It occurred to me as I was typing up my previous blog-post on making and wellbeing that it touched on matters quite personal to me to do with my creative practice. I had already been planning to write about this but didn't really know where to start. Well, it might not prove the smoothest segue, but here goes.
In my making most of the techniques I use date back thousands of years. Forming metal with hammers is as old as metalworking itself, something like ten thousand years. The main technique I employ and love, anticlastic raising, was known to the ancient Celts. They elevated it to extraordinary heights in making gold jewellery such as torcs, fabulous examples of which can be seen in the Pitt Rivers Museum at Oxford University and the British Museum.
I have no desire to work metal under Bronze Age - or even Mediaeval - conditions. I am very happy not to have to smelt my own silver or beat it out to the desired thickness from ingots. I love being able to order piercing-saw blades online instead of having to cast them in bronze from grasshoppers' legs (sorry, but I can't remember who first told me this and I have failed to verify it by an online search, but it's a fascinating suggestion as to how pre-industrial metalsmiths equipped themselves). And it's not the age of the technology that makes it attractive to me; casting of metals is probably as old as hammering, yet I have never had work cast. Why? It's about the immediacy.
Laser cutting and 3D printing (among others) are high-tech processes which many makers find invaluable in their practice, and I have no quibble with this. They're not for me, though. I need the intimacy, the engagement with the metal, which my practice gives me. Gently drawing the sawblade through the sheet, manoeuvring the metal round the curves rather than the blade, knowing that if I force it I'm liable to snap the blade. Feeling the metal harden as I hammer it, adapting to and exploiting this, watching it change shape. Directly experiencing, through my senses, the causal relationship between what my body is doing and the form of the physical object produced. Changing the world - in an infinitesimally small way - with each hammer blow. This is not to accord it any particular importance; it probably doesn't matter to anyone other than myself and possibly the person who will eventually wear the piece. But for me, it's an encounter with the ultimately real. Refined silver may be a product of human culture, but its properties which my work exploits - its malleability and ductility - are not. The laws of mechanics underlying the hammering process, action and reaction, describe something fundamentally real.

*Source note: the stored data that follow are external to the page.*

Q: What does r²SCAN give for a free-standing (111) nanofilm (thickness 1.1 nm) of cubic Rh in #225 (5 atomic layers thick, top surface covered by an ordered fluorine overlayer at 8 atoms nm⁻², T = 300 K, current ∥ [1$\bar{2}$1]) (remark: not checked against measurements; for the clean film: magnetic here, unlike the bulk, perhaps spuriously; for the clean film: functionals differ widely on its moments)?
A: The ratio to the clean film's ballistic conductance (along the same crystal direction) is 0.856.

Calculated properties

ordered Sn0.25Si0.25Ge0.5 in Pmm2 (-2.4% uniaxial strain along [100]) was studied in DFT-LDA, where its theoretical bandgap energy equals 0.00 eV.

First-principles data

crystal, theory, DOS at the Fermi level [states/eV per atom], average Fermi velocity [10⁵ m/s]
CsCl-type MgSc, RPBE, 1.291, 3.179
Co4 Ga1 Se8 (space group I-4m2, tetragonal), S-on-Se substitution (4-fold site), 1 in every 16 substituted by PBEsol => ΔE_sub -0.29 eV
Bi2 Ni1 O6 (space group P4_2/mnm, tetragonal), (001) facet, t_film = 4.9 Å by HSE06 (remark: doubtful: it includes the strain energy of another functional's geometry) => E_surf 1.59 J/m2
Ga1 S6 Y3 (space group Cmc2_1, orthorhombic), Zn-on-Ga substitution, 1 in every 4 substituted by HSE06 => calculated largest Eg near the Fermi energy 2.917 eV, calculated occupied-unoccupied gap 0.000 eV [measured: undoped Ga1 S6 Y3 (Cmc21): band gap 2.88 eV (powder, optical absorption edge)]
F2 Tl1 V1, (11-20) film, approximately 10 Å thick, indexed in the ordered unit cell, with In on the outermost Tl sites by WC => calculated band gap 0.00 eV
Fe2CoNi3 (space group P-3m1), (11-20) surface, 6.2 Å film by PBEsol => WF 4.45 eV
delafossite AgInO2 (space group R-3m, rhombohedral), Te-on-In substitution, 1 in every 7 substituted by PBEsol => ΔE_sub 2.89 eV
Hf2CSe (space group R3m), Mo substituting for Hf (site 1 of 2), 1 in 14 by HSE06 (remark: doubtful: it includes the strain energy of another functional's geometry) => ΔE_sub 2.98 eV
Cr1 Hf1 N4 V1 Zr1 (space group Pmm2, orthorhombic) by r2SCAN+rVV10 => volume 10.5 Å^3/atom
Ir1 Si1 Y2 (space group Amm2, orthorhombic), (010) facet, t_film = 6.2 Å by HSE06 => density of states N(E) averaged over approximately EF ± 0.2 eV 0.547 states/eV per atom
B1 In2 Sb3 (space group I-4m2, tetragonal), (100) facet, t_film = 8.5 Å by SevenNet-l3i5 (machine-learned potential) => E_surf 0.31 J/m2
Pt2Te3 (space group C2/m), Mg substituting for Pt (next to 3 Pt and 3 Te), 1 in 12 by TM (remark: doubtful: it includes the strain energy of another functional's geometry) => ΔE_sub 0.42 eV
Ag2 Al5 Ni1 (space group R3m, rhombohedral) by PBEsol => unit cell dimension a 2.841 Å, c 52.77 Å, ρ 5.529 g/cc, nearest-neighbor distance averaged over all atoms 2.682 Å, smallest interatomic separation 2.395 Å
Mn1 O5 Se2 (space group C2/c, monoclinic), (001) facet, t_film = 5.1 Å by HSE06 => nearest-neighbor distance averaged over all atoms 1.730 Å, slab thickness d between the centres of the outermost atoms 4.319 Å, smallest interatomic separation 1.649 Å
Nb2 Ru1 Si2 (space group C2/m, monoclinic), neutral Si-on-Nb antisite, 30-atom supercell, referenced to the pure elements by TM (remark: doubtful: it includes the strain energy of another functional's geometry) => E_f 1.96 eV
B7 N4 P3 (space group Imm2, orthorhombic) by PBEsol => E_f -0.49 eV/atom
Cs2 O3 Se1 (space group P-3m1, trigonal) by r2SCAN => volume 25.2 Å^3/atom
Al2 In2 N1 P3 (space group Pmm2, orthorhombic), C-on-P substitution (site 1 of 2), 1 in every 12 substituted by r2SCAN => unit cell dimension a 3.789 Å, cell length b 7.638 Å, c 5.349 Å, mean dopant-site bond length (CN = 4) 2.089 Å, relative change in mean atomic volume -3.057 %
Ti4AuAsN2 (space group P-6m2) by HSE06 => density of states N(E) averaged over approximately EF ± 0.4 eV 0.339 states/eV per atom
Cd1 In2 O4 (space group I4_1/amd, tetragonal) by LDA => calculated largest Eg near the Fermi energy 0.918 eV, calculated occupied-unoccupied gap 0.918 eV
IrPd2Zn5 (space group I4/mmm), (100) surface, 5.8 Å film by r2SCAN => nearest-neighbor distance averaged over all atoms 2.575 Å, slab thickness d between the centres of the outermost atoms 4.397 Å, smallest interatomic separation 2.531 Å
O3 S1 Sr1 (space group P2_1/m, monoclinic), (010) facet, t_film = 7.9 Å by PBEsol => ionization potential (IP) 5.76 eV
Ag4 Au1 (space group I4/mmm, tetragonal), (110) facet, t_film = 6.1 Å by EAM (force field) => E_surf 0.99 J/m2
Ta1 Zn4 Zr5 (space group P4/mmm, tetragonal), (110) facet, t_film = 4.7 Å by MACE-MPA-0 (machine-learned potential) => E_surf 1.51 J/m2
Sc5Sb4Se (space group I4/m) by BEEF-vdW => density of states N(E) averaged over approximately EF ± 0.4 eV 0.360 states/eV per atom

3D printing has produced many beautiful metallic objects by way of prototyping and casting; but for the most part they could be made from anything. The design process has become severed from the intrinsic properties of the material. The metal doesn't push back as it does when you hammer it. There's no dialogue. I can only make the metal do certain things which it is predisposed to do, and my design process is predicated upon this. I design more with a hammer in my hand than with a pencil.
Of course, I don't think about all this when I'm actually working. I'm too focussed on the process. I had to actually sit down and apply myself to be able to articulate the ideas which underpin my making. And as I explored in my previous blog post, it's that focus, that integration of the physical, the intellectual and the emotional, which makes craft such a deeply satisfying activity. That's not to deny that it can be frustrating at times - developing new work can feel like banging your head against a wall or pulling your own teeth at times, especially when it requires a significant addition to your skillset. And the other aspects of the trade - running a small business - often feel incompatible with and antithetical to the creative side. But if it weren't intrinsically rewarding, how many of us would do it? After all, not many people get rich that way. Corny as it sounds, we do it for love.